SEC. 208. BASIS FOR DETERMINING LOSS ALWAYS REDUCED BY NONTAXED PORTION
OF DIVIDENDS.
(a) IN GENERAL- Section 1059 (relating to corporate shareholder's basis in
stock reduced by nontaxed portion of extraordinary dividends) is amended by
redesignating subsection (g) as subsection (h) and by inserting after subsection
(f) the following new subsection:
`(g) BASIS FOR DETERMINING LOSS ALWAYS REDUCED BY NONTAXED PORTION OF DIVIDENDS-
The basis of stock in a corporation (for purposes of determining loss) shall
be reduced by the nontaxed portion of any dividend received with respect to
such stock if this section does not otherwise apply to such dividend.'
(b) EFFECTIVE DATE- The amendment made by this section shall apply to dividends
received after the date of the enactment of this Act.

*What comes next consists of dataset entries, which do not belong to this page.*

aqueous cleavage of the Si-Si bond of Si(OSiH3)(SiH3)2-SiH3 (a cluster model of silicon under its native oxide) by F⁻, microsolvated by 3 extra waters, 1 mol/L etchant, associative route by r2SCAN-D4/SMD//B3LYP-D4 (remark: this method missed its lab check) → Gibbs energy of activation at 25 °C taken as the largest increase from the reactants or any preceding minimum 84.8 kJ/mol, log10 of the reaction rate per bond in 1/s from the Eyring equation at 25 °C with 1 M etchant -2.1
gaseous HfCl2(NH2)⁻, anion of: amidodichlorohafnium by ωB97M-V//ωB97X-D3(BJ) → spin multiplicity of the ground state 1
a-InGaZnO (In:Ga:Zn = 3:2:1), O atom (bonded to 1 In, 1 Ga and 2 Zn at 1.94 to 2.17 Å), pristine, quenched model 1 by r2SCAN with semicore states (remark: such values missed their lab check; a learned potential made the glass; the sign means little, as η is near 1) → nuclear quadrupole coupling constant C_Q of ¹⁷O 3.49 MHz
a-InGaZnO4, O atom (neighbours Ga at 1.83 Å (which has 4 O), Zn at 1.97 Å (4 O), Zn at 2.04 Å (4 O), In at 2.41 Å (5 O); 2.52 Å from the defect) at interstitial H (charge -1; as H on metal; nearest metals In at 1.9 Å, Zn at 2.1 Å, Ga at 2.1 Å, Zn at 2.3 Å and In at 3.1 Å) by DFT (r2SCAN) (remark: such values missed their lab check; a learned potential made the glass; usually not the lowest form at this charge) → nuclear quadrupole coupling constant C_Q of ¹⁷O -3.24 MHz, quadrupolar asymmetry parameter η_Q 0.80
NiSi (Pnma), vacancy-mediated migration of Na, Si sublattice, paired with V_Si, lattice parameters b < a < c by RPBE on r2SCAN geometries (remark: not checked against measurements) → solute–vacancy binding enthalpy at 0 K (positive when the pair is bound) 0.01 eV
diamond cubic Si, Cl–Bi defect pair (Cl_{i}–Bi_{Si}), defect charge of 0 by DFT (r2SCAN) (remark: such values missed their lab check; one k-point can split like atoms by about 0.3 eV; the frozen core may make Si's shifts 10 to 20% too large) → Si 2p binding energy shift relative to defect-free bulk in the initial-state approximation (single atom 2.6 Å from the defect centre) -0.14 eV, Si 2p core-electron binding energy shift ΔCEBE referenced to defect-free bulk (initial-state model, mean of 2 atoms at a distance of 2.8 Å from the defect centre) -0.10 eV, Si 2p binding energy shift relative to defect-free bulk in the initial-state approximation (single atom 3.2 Å from the defect centre) 0.41 eV, Si 2p binding energy shift relative to defect-free bulk in the initial-state approximation (single atom 3.9 Å from the defect centre) 0.00 eV, Si 2p core-electron binding energy shift ΔCEBE referenced to defect-free bulk (initial-state model, mean of 2 atoms at a distance of 4.0 Å from the defect centre) 0.06 eV, Si 2p core-electron binding energy shift ΔCEBE referenced to defect-free bulk (initial-state model, mean of 2 atoms at a distance of 4.1 Å from the defect centre) 0.00 eV
MoSi2 (I4/mmm), Ru on Si's site by RPBE + defect scattering theory (remark: not checked against measurements; only the initial slope, as a whole at.% may add far less) → Δρ_0,avg/c in the dilute limit 93.3 μΩ cm per at.%
BN (F-43m), La on B's site by DD-RSH-CAM (remark: not converged with the cell's size) → full width at half maximum of the emission band at 300 K for electron capture at charge +1 0.60 eV
monoclinic HfO2, H–F defect pair (H_{i}–F_{O}), charge +1, spin 1/2, on the O site with 3 Hf at a mean 2.08 Å, about C1 symmetry, nucleus: Hf with 7 O at 2.05 to 2.27 Å, 5.66 Å from the atom with the most spin by r2SCAN on HSE06 geometries (remark: this charge is never the stable one) → spin density integrated over the atom's Voronoi cell 0.011 electrons
CH2CH_ads on iridium (211) by rev-vdW-DF2 (remark: this method missed its lab check) → E_form using CH4 gas and H2 gas as references 0.74 eV
clean (111) surface of aluminum, C atom (in CO; bonded to O, and to Al of the surface) of the adsorbed product of the step Ru(dmbd)(CO)3 → Ru(dmbd)(CO)2* + CO* (dmbd = 2,3-dimethylbutadiene), areal coverage of 0.91 per square nanometer by r2SCAN ΔSCF on r2SCAN+rVV10 geometries (remark: not checked against measurements; the product may have lower forms) → shift in carbon 1s binding energy, after adding the work function of the surface without adsorbates, from that of carbon bonded to oxygen and ruthenium in Ru(dmbd)(CO)3 vapor -3.21 eV, initial-state part of the C 1s shift (relative to C bonded to O and Ru in gaseous Ru(dmbd)(CO)3, after adding the adsorbate-free surface's work function) 0.30 eV, final-state (screening) part of the C 1s shift (relative to C bonded to O and Ru in gaseous Ru(dmbd)(CO)3, after adding the adsorbate-free surface's work function) -3.51 eV
a free-standing (111) film of 5 cation layers cut from monoclinic (P21/c) ZrO2, with 4 H2O taken up on each face per 49 Å² cell by PBEsol on r2SCAN+rVV10 geometries (remark: not checked against measurements; sensitive to the arrangement of H) → vacuum-level difference ΔE_vac between the two sides (absolute value) 0.00 eV
P2O5-SiO2 glass with an atomic ratio Si:P of 8:1 (model composition Si32P4O74), reaction Si-O + HF → Si-F + H-O of one molecule with one Si-O bond, attack on Si bonded to 4 O, cleaving one typical 1.61 Å bond to O that bridges 2 Si at 162° by r2SCAN+rVV10 (remark: the glass is a bond-switching model) → change in zero-point energy on forming the prereaction complex from the gas-phase molecule and the empty glass 0.07 eV, zero-point contribution to the energy of reaction (referenced to the isolated molecule and pristine glass) 0.11 eV
Mo at the (11-21)[1-100] symmetric tilt grain boundary in hcp Ru, one solute atom per 0.84 nm² by DFT (r2SCAN) (remark: not checked against measurements; the host has moments that may be an artifact) → surface segregation energy from a substitutional site in bulk Ru, solute at its most stable site on either fracture surface (negative if bound) -0.29 eV
NH2NH adsorbed on Mo(110) precovered with 5.3 Cl per nm², 1.12 nm² cell by r2SCAN+rVV10//rev-vdW-DF2 (remark: the same calculation in rev-vdW-DF2 missed its lab check on clean surfaces; the layer rearranges into a higher form than its reference, and a lower one may exist) → E_form using NH3 gas and H2 gas as references 0.21 eV, adsorption energy penalty vs. the clean surface (positive = weaker binding) 0.56 eV
TiAl3 (I4/mmm), Mo replacing Ti (MoTi), rich conditions defined by equilibrium with the elemental solids or by vacancy formation energies falling to zero, other intermetallic or compound phases disregarded by RPBE on r2SCAN geometries (remark: not checked against measurements) → Mo impurity formation energy in the Ti-rich limit, referenced to bulk Mo 0.17 eV, Mo impurity formation energy in the Al-rich limit, referenced to bulk Mo -1.38 eV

Simulation summary

PET-OMat-S (machine-learned potential) gives Mn substituting for Hf in Hf3VC4 in Pm-3m (1 in 12) a substitutional energy of 3.32 eV. HSE06 gives an arsenic-for-nitrogen substitution (AsN) in hexagonal Ti3ZnN in P63/mmc (1-in-6 replacement) a substitutional energy of 5.22 eV. vdW-DF-cx predicts that a strontium-for-barium substitution (SrBa) in monoclinic BaZnIn4 in P21/m (1-in-4 replacement) (remark: doubtful: it includes the strain energy of another functional's geometry) has a substitutional energy of 0.23 eV. HSE06 predicts that a gold-for-manganese substitution (AuMn) in tetragonal manganese mononitride in I4/mmm (1-in-16 replacement) (remark: doubtful: the cell isn't fully relaxed) has a substitutional energy of 5.56 eV. r2SCAN+rVV10 predicts that Mn substituting for Nb (site 1 of 2) in Nb3Ni5Sb5 in P1 (1 in 6) has a substitutional energy of 1.29 eV. LAK predicts that an arsenic-for-nitrogen substitution (AsN) (site 1 of 3) in orthorhombic Mg2LaTaN4 in Pmn21 (1-in-16 replacement) (remark: doubtful: it includes the strain energy of another functional's geometry) has a substitutional energy of 1.80 eV. r2SCAN+D3(BJ) gives a zirconium-for-bismuth substitution (ZrBi) (site 1 of 2) in monoclinic Sr2Bi2O5 in P21/m (1-in-8 replacement) (remark: doubtful: it includes the strain energy of another functional's geometry) a substitutional energy of -4.39 eV. HSE06 predicts that a sulfur-for-selenium substitution (SSe) (site 2 of 2) in monoclinic ordered In0.5Al0.5Se in Cc (1-in-16 replacement) (remark: doubtful: it includes the strain energy of another functional's geometry) has a substitutional energy of -0.24 eV. BEEF-vdW gives a bismuth-for-selenium substitution (BiSe) (site 3 of 4) in trigonal NbSn4S6Se4 in P3m1 (1-in-12 replacement) (remark: doubtful: it includes the strain energy of another functional's geometry) a substitutional energy of 0.70 eV. r2SCAN-L predicts that a magnesium-for-scandium substitution (MgSc) (3-fold site) in orthorhombic Sc3P in Pnma (1-in-24 replacement) (remark: doubtful: it includes the strain energy of another functional's geometry) has a substitutional energy of 0.63 eV. PBEsol predicts that Cu substituting for Mg (site 1 of 3) in K2Mg3SiP4 in C2 (1 in 9) has a substitutional energy of 1.52 eV. PET-OMat-S (machine-learned potential) gives an iron-for-nickel substitution (FeNi) (next to 6 Au and 6 Ni) in trigonal Ni7Au2 in P-31m (1-in-21 replacement) a substitutional energy of -0.12 eV.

SEC. 209. AFFIRMATION OF CONSOLIDATED RETURN REGULATION AUTHORITY.
(a) IN GENERAL- Section 1502 (relating to consolidated return regulations)
is amended by adding at the end the following new sentence: `In prescribing
such regulations, the Secretary may prescribe rules applicable to corporations
filing consolidated returns under section 1501 that are different from other
provisions of this title that would apply if such corporations filed separate
returns.'
(b) RESULT NOT OVERTURNED- Notwithstanding subsection (a), the Internal Revenue
Code of 1986 shall be construed by treating Treasury regulation Sec. 1.1502-20(c)(1)(iii)
(as in effect on January 1, 2001) as being inapplicable to the type of factual
situation in 255 F.3d 1357 (Fed. Cir. 2001).
(c) EFFECTIVE DATE- The provisions of this section shall apply to taxable
years beginning before, on, or after the date of the enactment of this Act.